WHAT YOU NEED TO DO |
Taking the line that contains "atom 29.0 A^3/atom" as the starting point, give again exactly every line up to and including the last line of the records below.

=======

Calculated properties

Crystal  Space group  Case  observed  Functional  Result
KNa2VO4  Ama2  -  -  r2SCAN  enthalpy of formation -2.31 eV atom⁻¹
Ni3OsO6  R3, no. 146  -  -  r²SCAN+U  largest local moment 1.64 μ_B; Js 0.00 T; absolute spin polarisation at the Fermi level 100 %
ScS2  Pa-3, no. 205  -  -  PBE  magnetization M 0.00 μB/atom
PbFCl-type strontium fluorobromide  -  -  bulk modulus = 52 GPa  r2SCAN  K0 42 GPa
technetium trioxide  Pmmm, no. 47  -  -  r2SCAN  average volume per atom 13.6 A^3/atom
CsLaO2  P-3m1, no. 164  -  -  r²SCAN+rVV10  shear modulus 11 GPa; Young modulus 29 GPa
Ca2PdPt2Be  P43212  -  -  r2SCAN  average volume per atom 17.3 A^3/atom
CeRu2P2  I4/mmm, no. 139  -  -  r2SCAN  average volume per atom 16.2 A^3/atom
NaBa4CuO4(CO3)2  I-42m, no. 121  -  -  r2SCAN  shear modulus 35 GPa; Young modulus 91 GPa
Li2Mg3Mn2N4  Pmm2, no. 25  -  -  r2SCAN  enthalpy of formation -0.60 eV atom⁻¹
Rb2PtH2  I4/mmm, no. 139  -  -  r2SCAN  calculated bandgap energy 1.61 eV
Ga4B9N9S4  R-3m, no. 166  -  -  HSE06  calculated lowest direct bandgap 2.49 eV
Li2MnN2  I-4  -  -  HSE06  calculated lowest direct bandgap 1.62 eV
Li2CuBN2  C2/m, no. 12  -  -  r²SCAN+rVV10  magnetization M 0.00 μB/atom
Mn3Si2F6  R-3m, no. 166  -  -  r²SCAN+U  magnetization M 0.00 μB/atom
BaLaFeO3  R-3m, no. 166  -  -  r²SCAN+U  average volume per atom 19.2 A^3/atom
Ca3La2W2O12  R-3, no. 148  -  -  PBE  density ρ 6.17 g/cm3; E_hull (compound itself excluded from the hull) 39 meV atom⁻¹; crystal binding energy relative to isolated atoms 6.48 eV atom⁻¹
lutetium oxyselenide  P-3m1, no. 164  -  -  HSE06  calculated lowest direct bandgap 3.11 eV
bismuth oxysulfide  I4/mmm, no. 139  -  -  HSE06+D3  calculated bandgap energy 1.52 eV
TlAuSe  Cmcm, no. 63  -  -  r²SCAN+rVV10  average volume per atom 28.1 A^3/atom
murdochite-type Mg6MnO8  -  -  -  r²SCAN+U  average volume per atom 9.8 A^3/atom
double perovskite NaLa2RuO6  -  -  ordered moment = 1.87 μB (monoclinic double perovskite, for Ru, 4 K, neutron powder diffraction)  r²SCAN+rVV10  largest local moment 1.57 μ_B; Js 0.00 T; magnetic energy difference ΔE = E_other − EFM (lowest-energy other order) -10 meV per magnetic atom
LiCaBi  Pnma, no. 62  -  -  G0W0@HSE06  minimum direct energy gap Eg from HSE06-based G₀W₀ 1.51 eV; G0W0 offset of the lowest direct gap above the band gap (HSE06 starting point) 0.01 eV
Ba(OH)2·2H2O  Cm, no. 8  -  -  HSE06  calculated bandgap energy 6.36 eV
Ca2Bi5  P4/mbm, no. 127  -  -  r2SCAN  magnetization M 0.00 μB/atom
KPt4P  P-1, no. 2  -  -  r2SCAN  density ρ 9.19 g/cm3
OsC2O2I3  Cm, no. 8  -  -  r²SCAN+D3  average volume per atom 29.0 A^3/atom
MnInOF3  Amm2, no. 38  -  -  r²SCAN+U  enthalpy of formation -2.59 eV atom⁻¹
U2O2Se  P-3m1  -  -  r2SCAN  enthalpy of formation -2.89 eV atom⁻¹
BaY2PdO5  P4/mbm  -  -  PBE  density ρ 6.55 g/cm3; E_hull (compound itself excluded from the hull) 19 meV atom⁻¹; crystal binding energy relative to isolated atoms 5.96 eV atom⁻¹
CuGe2P3  Cc, no. 9  -  CuGe2P3 (phase not stated): density = 4.318 g/cm³  r2SCAN  density ρ 4.37 g/cm3; E_hull (compound itself excluded from the hull) -37 meV atom⁻¹; crystal binding energy relative to isolated atoms 3.78 eV atom⁻¹
ordered W0.5Mo0.5F3  P4/mmm, no. 123  element: Mo  -  r²SCAN+U+V (U and V by linear response)  maximum local magnetic moment (r2SCAN+U+V) 1.74 μ_B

=======

EXERCISE OUTPUT |
OsC2O2I3  Cm, no. 8  -  -  r²SCAN+D3  average volume per atom 29.0 A^3/atom
MnInOF3  Amm2, no. 38  -  -  r²SCAN+U  enthalpy of formation -2.59 eV atom⁻¹
U2O2Se  P-3m1  -  -  r2SCAN  enthalpy of formation -2.89 eV atom⁻¹
BaY2PdO5  P4/mbm  -  -  PBE  density ρ 6.55 g/cm3; E_hull (compound itself excluded from the hull) 19 meV atom⁻¹; crystal binding energy relative to isolated atoms 5.96 eV atom⁻¹
CuGe2P3  Cc, no. 9  -  CuGe2P3 (phase not stated): density = 4.318 g/cm³  r2SCAN  density ρ 4.37 g/cm3; E_hull (compound itself excluded from the hull) -37 meV atom⁻¹; crystal binding energy relative to isolated atoms 3.78 eV atom⁻¹
ordered W0.5Mo0.5F3  P4/mmm, no. 123  element: Mo  -  r²SCAN+U+V (U and V by linear response)  maximum local magnetic moment (r2SCAN+U+V) 1.74 μ_B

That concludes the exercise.